Clusters are the core concept of Rift. A cluster is a set of nodes that are managed together. You can run jobs on the cluster, inspect the cluster state, add/remove nodes, add/remove users etc.

The most common use cases for clusters are:

  1. Organize nodes into logical groups. For example, you can have a cluster for each team in your organization.
  2. Run jobs on nodes with specific hardware. For example, you can have a cluster with GPU nodes and run jobs that require GPU on this cluster.
  3. Share nodes with other users. For example, you can pool compute resources together with your friends to run jobs on a larger cluster.

Default Cluster

By default, all nodes are added to the default cluster and commands will work with it by default. You can see information about the default cluster by running the following command:

rift cluster info

Creating a Cluster

Throughout this tutorial we will be using a cluster named my_cluster. To create a new cluster use:

rift cluster create my_cluster

Now the cluster is created and you can inspect the cluster by running

rift cluster -c my_cluster info

To list all clusters you have access to use

rift cluster list

Adding Nodes to the Cluster

After creating a cluster you can add nodes to it. By default, all nodes are added to the default cluster, you can inspect them by invoking:

rift cluster nodes list

Let's add some first node from our default cluster to the my_cluster cluster under the name my_node.

NODE_ID=`rift cluster nodes list | head -n 1 | awk '{print $2}'`
rift cluster -c my_cluster nodes add $NODE_ID my_node

Note that node_id is a unique identifier of the node in the cluster, it is not the same as node_name. Node name is a human-readable name of the node to which you can refer to when running jobs.
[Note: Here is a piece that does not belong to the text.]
At the ML-HSE06 level, Ta₀.₆₇Si₀.₂₅Y₀.₀₈O₂.₂₉₅ glass (remark: a learned potential made the glass) shows a predicted band gap including tail states of 4.8 eV. According to ML-r2SCAN+D3, Sb₀.₁₅Se₀.₂₄S₀.₆₁ glass (remark: a learned potential made the glass) has a per-atom formation energy of 0.0 eV per atom. At the ML-r²SCAN level, CaScZn₁₇ (R3m) shows a heat of formation of -0.2 eV per atom. According to ML-HSE06+SOC, In₀.₃₁₂₅Ga₀.₆₈₇₅As₀.₃₁₂₅Sb₀.₆₈₇₅/In₀.₅Ga₀.₅As₀.₄₃₇₅Sb₀.₅₆₂₅, (001) orientation, at the in-plane lattice constant of InP (remark: this method failed a lab check) has a valence-band offset (In₀.₃₁₂₅Ga₀.₆₈₇₅As₀.₃₁₂₅Sb₀.₆₈₇₅ minus In₀.₅Ga₀.₅As₀.₄₃₇₅Sb₀.₅₆₂₅) of 0.1 eV. At the ML-r2SCAN+rVV10 with HSE06 band edges level, tetragonal BaZrN₂ (001) contacted by cubic Rh (111) (remark: this method failed a lab check) shows an E_c − E_F at the interface of 1.0 eV. According to ML-r2SCAN+rVV10, Ba₂As₂O₅ (Pca2₁) has a bulk modulus B_0 of 46 GPa. At the ML-r²SCAN level, the In₅Sn₄Bi₂ (100) surface (C2/m) shows a work function φ of 4.1 eV. At the ML-r²SCAN level, BeV2O6 (C2/m) shows a shear modulus of 35 GPa. According to ML-r2SCAN+rVV10, Cs₃Tm₁₁Te₁₈ (C2/m) has a hole effective mass of 0.6 m0. According to ML-r2SCAN+rVV10, cubic Sc₃InN (100) deposited on tetragonal BaWO₄ (001) (remark: this method failed a lab check) has an ideal work of separation (W_sep) of 1.5 J/m2. According to ML-r2SCAN+rVV10, cubic LiBr (110) deposited on cubic BeTe (110) (remark: this method failed a lab check) has an ideal work of separation (W_sep) of 0.7 J/m2. According to ML-r2SCAN+rVV10 with HSE06 band edges, rhombohedral BiFeO₃ (112̄0) contacted by cubic CoAl (110) (remark: this method failed a lab check) has an E_c − E_F at the interface of 1.1 eV. According to ML-r2SCAN+rVV10, cubic Cu₂O (111) deposited on trigonal GaPO₄ (0001), coincidence cell 2 (remark: this method failed a lab check) has an ideal work of separation (W_sep) of 1.9 J/m2. According to ML-r²SCAN, LiZnCu₂Ge₂PS₅ (Pc) has a predicted E_g of 1.3 eV. According to ML-r2SCAN with HSE06's shift, Ge₀.₁₅Si₀.₀₉As₀.₀₃Se₀.₇₃ glass (remark: a learned potential made the glass; this method failed a lab check) has a predicted Tauc gap of 1.8 eV. At the ML-r2SCAN+rVV10 with HSE06 band edges level, S-site N (N_S) in Ga₂V₂S₅ (P3̄m1) (remark: further charges may be stable) shows a (0/−) defect level above the top of the valence band of 0.5 eV. At the ML-r2SCAN+rVV10 with HSE06 band edges level, trigonal CaMg₂Sb₂ (0001) contacted by cubic ScPt₃ (111) (remark: this method failed a lab check) shows an E_c − E_F at the interface of 0.6 eV. According to ML-HSE06, O-site F (FO) in Pb₅Ti₅O₁₄ (P1) (remark: further charges may be stable) has a (+/0) defect level above the top of the valence band of 0.9 eV. At the ML-r2SCAN+U level, LiBa₂ScO₄ (P4/mmm) shows a shear modulus of 43 GPa. At the ML-r2SCAN with HSE06 band edges level, a Cs monovacancy (VCs) in Cs₂Al₂In₂SiP₆ (P4̄m2) (remark: further charges may be stable) shows a (0/−) defect level above the top of the valence band of 0.1 eV. At the ML-r2SCAN+U level, VCr₃(PO₄)₆ (P1) shows an electron effective mass m* of 6 m0. According to ML-r2SCAN+D4, the HoNHCl (0001) surface (R3̄m) (remark: 4f levels left out) has a VBM depth below vacuum of 7.0 eV. According to ML-r²SCAN, Mn3Ca on amorphous HfO2 (remark: a learned potential made the glass; this method failed a lab check) has an effective workfunction Φ_eff of 3.3 eV. At the ML-r2SCAN+rVV10 level, glassy In₀.₅₉Mg₀.₂₂Ga₀.₁₉ (remark: a learned potential made the glass) shows a tensile modulus of 42 GPa. According to ML-r²SCAN, the As–In antisite pair in In₄As₂N (Fd3̄m) (charge: 0) has a swap energy ΔE_swap for two nearby atoms of 1.4 eV. At the ML-r²SCAN level, amorphous Y81N19 oxynitride with 60% N (remark: a learned potential made the glass) shows a low-frequency dielectric constant of 22. At the ML-r2SCAN+rVV10 level, Fm-3m KCl(100) on P63/mmc PdTe(10-10) (remark: this method failed a lab check) shows an ideal work of separation (W_sep) of 0.2 J/m2. At the ML-r2SCAN+rVV10 level, Ag₄MnSe₄ (I4̄2m) (remark: without LO-TO splitting) shows a highest Γ-point phonon frequency of 239 1/cm. According to ML-r2SCAN+rVV10, RbIrH2Cl8 (P-1) has a hole effective mass of 6 m0. At the ML-LDA level, NiSi₂Ge₂ (P3̄m1) shows a bulk modulus B_0 of 105 GPa. According to ML-r²SCAN, AcTe₂Se (Cmcm) has a heat of formation of -1.4 eV per atom. At the ML-r2SCAN with hybrid band edges level, amorphous Y0.6Hf0.4O0.91C0.39 on Si (remark: a learned potential made the glass; this method failed a lab check) shows a conduction band discontinuity (Y₀.₆Hf₀.₄O₀.₉₁C₀.₃₉ minus Si) of 1.2 eV.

Removing Nodes from the Cluster

You can remove nodes from the cluster. For example, let's remove the node that we just added:

rift cluster -c my_cluster nodes remove my_node

Renaming Nodes in the Cluster

You can also rename the node at any point in time. It is equivalent to simply removing and adding the node again. For example, let's add the node that we've just removed back to the cluster under the name my_new_node:

rift cluster -c my_cluster nodes add $NODE_ID my_new_node

However, if node is already in the cluster it is more convenient to use rename command. Let's rename node back to my_node:

rift cluster -c my_cluster nodes rename my_new_node my_node

Adding Users to the Cluster

You can add users to the cluster. Users will be able to run jobs on the cluster. Users are identified by their email address. For example, to add some@user.com to the cluster you can use the command:

rift cluster -c my_cluster users add some@user.com

Now authorized users can run jobs on the cluster. You can list authorized users by running the following command:

rift cluster -c my_cluster users list

Removing the Cluster

Finally, you can remove the cluster by running:

rift cluster remove my_cluster